In the process of learning screenplay writing, I came upon this old Jewish proverb:  “We see the world not as it is, but as we are.” In effect, one’s particular viewpoint becomes a prism through which we judge everything ... the opposite of an open mind. Unfortunately, we often make this worse by surrounding ourselves with people holding a similar viewpoint.   In doing this we are often unknowingly seeking validation.   It’s what behavioral economists refer to as affirmation bias.   But a preset viewpoint closes off other possibilities … including what might be unrecognized truth.  It may have been affirmation bias that led Jack Kennedy into Viet Nam or George Bush into Iraq. 

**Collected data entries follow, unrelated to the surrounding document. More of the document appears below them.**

DFT results

With DFT-r2SCAN, we obtain for CdCu (space group #123) a density of 9.246 g/cm³, a mean distance to the nearest neighbour of 2.740 Å, a lattice constant a of 3.106 Å, a lattice constant c of 3.276 Å and a mean distance from the Cu site to its 12 nearest neighbours of 2.862 Å.

Calculations on zirconium silicon selenide (ZrSiSe) (space group #129) with DFT-PBEsol yield a density of 6.081 g/cm³, a lattice constant a of 3.589 Å and a mean distance from the Zr site to its 9 nearest neighbours of 2.803 Å. Experiment gives ZrSiSe (P4/nmm) a density of 5.98 g/cm³ (tetragonal, X-ray density) and a = 3.624, c = 8.36 Å (diffraction).

Calculations on A15 AuNb3 with DFT-PBEsol yield a density of 11.40 g/cm³, a mean distance to the nearest neighbour of 2.663 Å, a lattice constant a of 5.174 Å and a mean distance from the Au site to its 12 nearest neighbours of 2.892 Å. In experiments on AuNb3 (Pm-3n), a = 5.211 Å (W3O type (cP8), polycrystal, X-ray diffraction).

With DFT-r2SCAN, we obtain for rock-salt NaBr (space group Fm-3m) (-1% uniaxial strain along [001]) a density of 3.296 g/cm³, a mean distance to the nearest neighbour of 2.936 Å, a shortest distance from Na to its first shell of neighbours of 2.936 Å, a longest distance from Na to its first shell of neighbours of 2.971 Å and a mean transverse strain of 0.165 %. Measurements on unstrained NaBr (rock salt, Fm-3m) find a density of 3.203 g/cm³ (298 K, X-ray density).

Calculations on caesium auride (CsAu) (space group #221) (+0.5% (001) biaxial strain) with DFT-PBEsol yield a density of 7.641 g/cm³, a mean distance to the nearest neighbour of 3.598 Å, a shortest distance from Cs to its first shell of neighbours of 3.598 Å, a longest distance from Cs to its first shell of neighbours of 3.598 Å and a strain normal to the (001) plane of -0.532 %. In the lab, unstrained CsAu (CsCl type, Pm-3m) shows a density of 7.065 g/cm³.

Calculations on zincblende boron monophosphide (space group #216) with DFT-PBEsol yield a density of 3.004 g/cm³, a mean distance to the nearest neighbour of 1.958 Å, a lattice constant a of 4.521 Å and a mean distance from the B site to its 4 nearest neighbours of 1.958 Å. Measurements on it find a density of 2.97 g/cm³ (cubic, theoretical density) and a = 4.537 Å (zinc blende).

With DFT-PBEsol, we obtain for Mg8Sn3Si (space group Pm-3m) a density of 3.287 g/cm³, a mean distance to the nearest neighbour of 2.829 Å, a lattice constant a of 6.637 Å, a mean distance from Si to its 8 nearest neighbours of 2.806 Å and a mean distance from Sn to its 8 nearest neighbours of 2.897 Å.

With DFT-PBEsol, we obtain for alpha-titanium (space group #194) a density of 4.752 g/cm³, a mean distance to the nearest neighbour of 2.841 Å, a lattice constant a of 2.901 Å, a lattice constant c of 4.590 Å and a mean distance from the Ti site to its 12 nearest neighbours of 2.871 Å. In experiments on Ti (P63/mmc), the density is 4.507 g/cm³ (hcp, 293 K) and a = 2.95, c = 4.7 Å (hcp (A3)).

With DFT-PBEsol, we obtain for ordered Ta0.5Nb0.5C (space group #123) (superlattice, 1/1 stacking) a density of 11.27 g/cm³, a mean distance to the nearest neighbour of 2.222 Å, a lattice constant a of 3.143 Å, a lattice constant c of 4.444 Å, a mean distance from Ta to its 6 nearest neighbours of 2.222 Å and a mean distance from Nb to its 6 nearest neighbours of 2.222 Å.

With DFT-PBEsol, we obtain for rocksalt barium sulphide (space group #225) (+2.4% (001) biaxial strain) a density of 4.224 g/cm³, a mean distance to the nearest neighbour of 3.151 Å, a shortest distance from Ba to its first shell of neighbours of 3.151 Å, a longest distance from Ba to its first shell of neighbours of 3.251 Å and a strain normal to the (001) plane of -0.742 %. When unstrained BaS (Fm-3m) is measured, the density is 4.25 g/cm³.

With DFT-r2SCAN, we obtain for cubic potassium tantalum oxide (-1.2% (001) biaxial strain) a density of 7.114 g/cm³, a mean distance to the nearest neighbour of 2.144 Å, a shortest distance from Ta to its first shell of neighbours of 1.974 Å, a longest distance from Ta to its first shell of neighbours of 2.007 Å and a strain normal to the (001) plane of 0.450 %. Experiment gives unstrained KTaO3 (cubic perovskite, Pm-3m) a density of 7.012 g/cm³.

Calculations on K4Li4TeS3 (space group I4mm) with DFT-PBEsol yield a density of 2.435 g/cm³, a mean distance to the nearest neighbour of 2.765 Å, a lattice constant a of 6.248 Å, a lattice constant c of 14.25 Å, a mean distance from Te to its 4 nearest neighbours of 2.763 Å and a mean distance from S to its 4 nearest neighbours of 2.531 Å.

Calculations on β-tin Si (space group I41/amd) with DFT-r2SCAN yield a density of 3.053 g/cm³, a mean distance to the nearest neighbour of 2.477 Å, a lattice constant a of 4.769 Å, a lattice constant c of 2.686 Å and a shortest distance from Si to another atom of 2.477 Å. When Si (cubic, Fd-3m) is measured, the density is 2.33 g/cm³ (298 K).

Calculations on InGa2N3 (space group #156) with DFT-PBEsol yield a density of 6.465 g/cm³, a mean distance to the nearest neighbour of 1.969 Å, a lattice constant a of 3.289 Å, a lattice constant c of 8.125 Å and a mean distance from the In site to its 4 nearest neighbours of 2.105 Å.

Calculations on HfTaCN (space group P3m1) with DFT-PBEsol yield a density of 14.29 g/cm³, a mean distance to the nearest neighbour of 2.216 Å, a lattice constant a of 3.096 Å, a lattice constant c of 5.394 Å and a mean distance from the Ta site to its 6 nearest neighbours of 2.214 Å.

Calculations on RuCuAl4 (space group I422) with DFT-r2SCAN yield a density of 4.979 g/cm³, a mean distance to the nearest neighbour of 2.538 Å, a lattice constant a of 5.940 Å, a lattice constant c of 5.152 Å and a mean distance from the Ru site to its 10 nearest neighbours of 2.545 Å.

Calculations on Ta (space group Im-3m) (+1.5% biaxial strain in the (001) plane) with DFT-PBEsol yield a density of 16.80 g/cm³, a mean distance to the nearest neighbour of 2.854 Å, a shortest distance from Ta to its first shell of neighbours of 2.854 Å, a longest distance from Ta to its first shell of neighbours of 2.854 Å and a strain normal to the (001) plane of -1.757 %. In experiments on unstrained Ta (Im-3m), the density is 16.6 g/cm³ (bulk).

Calculations on Sc2BAlN4 (space group #160) with DFT-PBEsol yield a density of 4.239 g/cm³, a mean distance to the nearest neighbour of 2.051 Å, a lattice constant a of 2.951 Å, a lattice constant c of 28.63 Å and a mean distance from the B site to its 6 nearest neighbours of 1.959 Å.

Calculations on BAlSb2 (space group R3m) with DFT-PBEsol yield a density of 4.981 g/cm³, a mean distance to the nearest neighbour of 2.386 Å, a lattice constant a of 4.001 Å, a lattice constant c of 20.30 Å and a mean distance from the B site to its 4 nearest neighbours of 2.379 Å.

Calculations on ZrTiO4 (space group I41/amd) with DFT-PBEsol yield a density of 4.605 g/cm³, a mean distance to the nearest neighbour of 1.850 Å, a lattice constant a of 6.791 Å, a lattice constant c of 6.352 Å and a mean distance from the Ti site to its 4 nearest neighbours of 1.798 Å. Experiment gives ZrTiO4 (orthorhombic, Pbcn) a density of 5.15 g/cm³ (theoretical density from unit cell).

Calculations on Na3Li (space group Fm-3m) with DFT-PBEsol yield a density of 0.975 g/cm³, a mean distance to the nearest neighbour of 3.475 Å, a lattice constant a of 8.026 Å, a mean distance from Li to its 8 nearest neighbours of 3.475 Å and a mean distance from Na to its 8 nearest neighbours of 3.475 Å.

Calculations on In3P2As (space group #119) with DFT-PBEsol yield a density of 5.061 g/cm³, a mean distance to the nearest neighbour of 2.566 Å, a lattice constant a of 4.208 Å, a lattice constant c of 17.84 Å and a mean distance from the In site to its 4 nearest neighbours of 2.576 Å.

With DFT-PBEsol, we obtain for TiNb2CN2 (space group P-6m2) a density of 7.211 g/cm³, a mean distance to the nearest neighbour of 2.187 Å, a lattice constant a of 2.950 Å, a lattice constant c of 8.364 Å and a mean distance from the Nb site to its 6 nearest neighbours of 2.223 Å.

With DFT-PBEsol, we obtain for PbTiSe3 (space group P4mm) a density of 6.171 g/cm³, a mean distance to the nearest neighbour of 2.514 Å, a lattice constant a of 4.862 Å, a lattice constant c of 5.600 Å and a mean distance from the Se site to its first shell of neighbours of 2.483 Å.

Calculations on cubic zirconium mononitride with DFT-PBEsol yield a density of 7.397 g/cm³, a mean distance to the nearest neighbour of 2.277 Å, a lattice constant a of 4.555 Å and a mean distance from the Zr site to its 6 nearest neighbours of 2.277 Å. In experiments on it, the density is 7.18 g/cm³ and a = 4.576 Å (cubic, powder).

With DFT-PBEsol, we obtain for B2 HfRu (space group Pm-3m) a density of 14.11 g/cm³, a mean distance to the nearest neighbour of 2.775 Å, a lattice constant a of 3.204 Å and a mean distance from the Hf site to its 8 nearest neighbours of 2.775 Å. When it is measured, a = 3.225 Å (diffraction).

Calculations on AgTi2 (space group #139) with DFT-PBEsol yield a density of 6.811 g/cm³, a mean distance to the nearest neighbour of 2.806 Å, a lattice constant a of 2.892 Å, a lattice constant c of 11.87 Å and a mean distance from the Ag site to its 12 nearest neighbours of 2.888 Å. When AgTi2 (I4/mmm) is measured, a = 2.95 Å (MoSi2 type (C11b)).

With DFT-PBEsol, we obtain for delta-titanium dihydride a density of 3.954 g/cm³, a mean distance to the nearest neighbour of 1.895 Å, a lattice constant a of 4.376 Å and a mean distance from the Ti site to its 8 nearest neighbours of 1.895 Å. In experiments on it, the density is 3.752 g/cm³ (fcc) and a = 4.454 Å (high-temperature form, above 37 C).

Calculations on ordered Ga0.5In0.5N (space group #156) with DFT-PBEsol yield a density of 6.585 g/cm³, a mean distance to the nearest neighbour of 2.010 Å, a lattice constant a of 3.354 Å, a lattice constant c of 11.00 Å and a mean distance from the In site to its 4 nearest neighbours of 2.117 Å.

With DFT-PBEsol, we obtain for Hg3BeTe4 (space group #215) a density of 7.511 g/cm³, a mean distance to the nearest neighbour of 2.598 Å, a lattice constant a of 6.282 Å, a mean distance from Hg to its 4 nearest neighbours of 2.814 Å and a mean distance from Be to its 4 nearest neighbours of 2.469 Å.

With DFT-PBEsol, we obtain for Sn2Co (space group I4/mcm) a density of 9.249 g/cm³, a mean distance to the nearest neighbour of 2.702 Å, a lattice constant a of 6.274 Å, a lattice constant c of 5.406 Å and a mean distance from the Sn site to its 15 nearest neighbours of 3.121 Å. As measured, it has a = 6.365, c = 5.457 Å (diffraction).

Calculations on In (space group I4/mmm) (+0.5% biaxial strain in the (001) plane) with DFT-PBEsol yield a density of 7.426 g/cm³, a mean distance to the nearest neighbour of 3.276 Å and a strain normal to the (001) plane of -0.690 %. In the lab, unstrained In (face-centred tetragonal, I4/mmm) shows a density of 7.3 g/cm³ (293.2 K).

      In the investment business, consultants pool portfolio managers with the same investment style into what’s known as a style-box ... a structured form of institutional affirmation bias.  This creates a seeming reduction of risk … and an aura of sophistication.  Entire mutual fund organizations have been built on this marketing premise. The client is then advised to place a percentage of assets in each of the various created categories.  This diversification theory was developed in the 1950’s under the pseudo science of Modern Portfolio Theory.  Does it work?  It certainly didn’t work in the recent debt crisis.  Regardless of investment style, all stocks went down. 

      Well, what about the upside?  Ironically, when the market is going up, these various investment styles tend to cancel each other out.  Example:  When growth is in favor, value investing is definitely out of favor; when small cap investing is in favor, large cap tends to be out of favor.  Which begs the question:  When a portfolio manager’s performance is superior … is it him?  Or is his style just currently in favor?  There often is no clear answer.   

     So why is this shibboleth-style diversification- given credence at all?  I believe it is because it gives an investment advisor a shaman-like mystique with his client.  The advisor alone may know what styles are currently doing well; so it is in the advisor’s interest, perhaps even unwittingly, to perpetuate this canard.   Secondly, it is intellectually and emotionally appealing to a client … even though, in my opinion, it has no value in reality.  

      As the year 2010 closes there will, undoubtedly, be stories in the press about “The Lost Decade.” Equities have allegedly gone nowhere from 2000-2010.  But in this same time frame many opportunistic managers (like Contravisory) have been able to make money for investors.  How you may ask?  It is because they choose to see the investment world with an open mind … and not through any preconceived investment style.  In effect, they are style agnostic.   Such agnosticism in the stock market works best when others remain committed to an ideological viewpoint.  Given the consistency of human behavior, the best may yet be ahead of us.